Reporters should never see war plans, attack plans, anything remotely like the closely held details the Secretary shared in the chat group Atlantic Editor-in-Chief  Goldberg was invited to join by National Security Advisor Mike Waltz -- nor any other on-the-job training material for unqualified senior government officials.

Goldberg is “the worst possible journalist to invite into a secret Trump group chat,” according to The Telegraph. Goldberg and Trump have a long history. It was Goldberg who reported in 2020 that Trump called American soldiers who died in combat losers and suckers.

Trump called Goldberg a horrible, radical-left lunatic then. Then and now, he calls him a sleazebag.

Instructions below for Waltz and Hegseth on how to view pending Signal group member invites.

You Gotta Laugh.

The last few posts have been heavy lifts. Today, let's just inventory how much crazy has happened in less than two weeks. Two weeks! You gotta laugh because I am tired of crying.

Friday, March 14. White House issues release, “Wins come all day under President Trump.”

Saturday, March 15. All in one day.

US District Judge James Boasberg grants restraining order to prevent deportation of five Venezuelan in Federal custody.

Hours later, a Presidential Order is issued invoking wartime powers of the 1798 Alien Enemies Act to target members of a Venezuelan gang.

Still hours later, Boasberg orders flights to El Salvador to turn around after learning the five Venezuelans in question are on one of the planes.

Trump ignores Boasberg’s order, allows flights to continue.

Monday, March 17. Tom Homan, Trump Border Czar, said, “We’re not stopping. I don’t care what judges think. I don’t care what the left thinks. We’re coming.”

Tuesday, March 18. Trump goes off.

In a Truth Social post he declares Boasberg should be impeached. Punctuation is Trump’s, “This Radical Left Lunatic of a Judge, a troublemaker and agitator who was sadly appointed by Barack Hussein Obama, was not elected President - He didn’t WIN the popular VOTE (by a lot!), he didn’t WIN ALL SEVEN SWING STATES, he didn’t WIN 2,750 to 525 Counties, HE DIDN’T WIN ANYTHING! I WON FOR MANY REASONS, IN AN OVERWHELMING MANDATE, BUT FIGHTING ILLEGAL IMMIGRATION MAY HAVE BEEN THE NUMBER ONE REASON FOR THIS HISTORIC VICTORY.”

□ □ □ □ □ □ □

What the task asks:
According to the blog post about the Signal group chat and two weeks of White House events, what title did Tom Homan hold when he said, "We're not stopping"?

Available data:
□ □ □ □ □ □ □

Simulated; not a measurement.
{"formula": "AlHSe", "space_group": "Pnnm", "property": "relaxed structure and formation energy", "method": {"name": "r²SCAN+rVV10", "program": "dft", "known_error": "On layered crystals in our tests, it missed measured formation enthalpies by 0.08 eV per atom and volumes by 1.9% on average. Its competing phases and elements may have used any of our builds. Put on one zero, their energies agreed within 0.13 meV per atom in nine of ten, but about one magnetic run in fifty ended in another state."}, "notes": ["The hull is built from a list of measured and predicted phases of these elements, in the same method. Most of those were relaxed by a learned potential and then loosely by DFT, which in a few left the potential's cell as it was.", "The formation energy leaves out zero-point energy, which matters with so much hydrogen.", "The formation energy is relative to fcc Al, H₂ molecules and trigonal Se.", "Our list of phases has no other structure of this formula, so none was compared.", "The gap in r²SCAN+rVV10 is typically 20 to 30% too narrow, by our tests."], "structure": {"cell": {"a": 4.972, "b": 11.908, "c": 3.808}, "sites": [["Al", "4g", 0.0135, 0.1612, 0], ["H", "4g", 0.2267, 0.0634, 0], ["Se", "4g", 0.2108, 0.3488, 0]], "relaxed_in": "r²SCAN+rVV10", "before_relaxation": {"source": "a calculated one, made by putting other elements into a structure from the Materials Project or the Crystallography Open Database and relaxing it with the learned potential PET-OMat", "space_group": "Pnnm", "cell": {"a": 5.176, "b": 13.603, "c": 3.822}, "sites": [["Al", "4g", 0.0599, 0.1727, 0], ["H", "4g", 0.2495, 0.0814, 0], ["Se", "4g", 0.2625, 0.3358, 0]]}}, "values": {"formation_energy_eV_per_atom": -0.556, "energy_above_hull_meV_per_atom": 32, "cohesive_energy_eV_per_atom": 3.48, "band_gap_eV": 3.53, "gap_is_direct": false, "least_direct_gap_eV": 3.63, "density_g_per_cm3": 3.15, "volume_Å3_per_atom": 18.79, "magnetic_order": "none", "dimensions_of_bonding": 2, "is_polar": false, "nearest_neighbours_Å": {"Al–H": 1.57, "Al–Se": 2.43}, "neighbours": {"Al": "1 H at 1.57 Å and 3 Se (2 at 2.43 and 1 at 2.44 Å) [AlHSe₃ tetrahedron, angles 103 to 114°]", "H": "1 Al at 1.57 Å", "Se": "3 Al (2 at 2.43 and 1 at 2.44 Å)"}, "shortest_distances_of_other_pairs_Å": {"Al–Al": 3.78}, "lowest_mixture_of_other_formulas": [{"formula": "Al2Se3", "space_group": "Pnma", "share_of_atoms": 0.556, "formation_energy_eV_per_atom": -0.996, "structure_is_by_analogy": true}, {"formula": "AlH3", "space_group": "R-3c", "share_of_atoms": 0.444, "formation_energy_eV_per_atom": -0.079, "structure_is_from": "the Materials Project"}], "energy_above_that_mixture_meV_per_atom": 32}, "notes_on_the_results": {"notes": ["DFT reaches this structure both by itself and after a learned potential has taken the relaxation's first steps. No distortion of lower symmetry was looked for, except any that an order of spins or orbitals brings, so the crystal may be unstable against one.", "Through its 1 H and 3 Se, Al shares corners with 6 Al (Al–Se–Al 102 to 103°).", "The strongest bonds, judged by their lengths, form layers, and the shortest contact between those is H–H at 2.71 Å. Between atoms other than H it is Al–Al at 3.84 Å.", "The Al₂Se₃ in the mixture lies 5 meV per atom below a measured form, which is in space group Cc (COD 2310488).", "No moments survive from a start with parallel spins.", "The band gap is indirect, from Γ to a point near k = (0, 0, 0.43). The least direct gap lies at Γ. Here k is in the reciprocal axes of the conventional cell."]}, "run_times": {"relaxation_and_ground_state": ["The learned potential PET-MAD, first guess at the structure, which DFT may not use (12 atoms): 16 s on 4 vCPUs (Intel Xeon).", "r²SCAN+rVV10 single point, 2 runs (12 atoms, 40 k-points, spin-polarised): 11 s each on 4 vCPUs (Intel Xeon).", "r²SCAN+rVV10 relaxation, 3 runs (12 atoms): from 6 s (24 k-points, 4 steps) to 26 s (40 k-points, 9 steps) on 4 vCPUs (Intel Xeon), summing to 49 s.", "r²SCAN+rVV10 relaxation (12 atoms, 160 k-points, 2 steps): 8 s on 16 vCPUs (Intel Xeon).", "r²SCAN+rVV10 single point with band energies (12 atoms, 40 k-points, bands at 87 k-points): 10 s on 16 vCPUs (Intel Xeon).", "r²SCAN+rVV10 single point with band energies (12 atoms, 40 k-points, bands at 16 k-points): 6 s on 4 vCPUs (Intel Xeon).", "Together these used 11 vCPU-minutes."]}}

□ □ □ □ □ □ □

Response to this task:
Trump Border Czar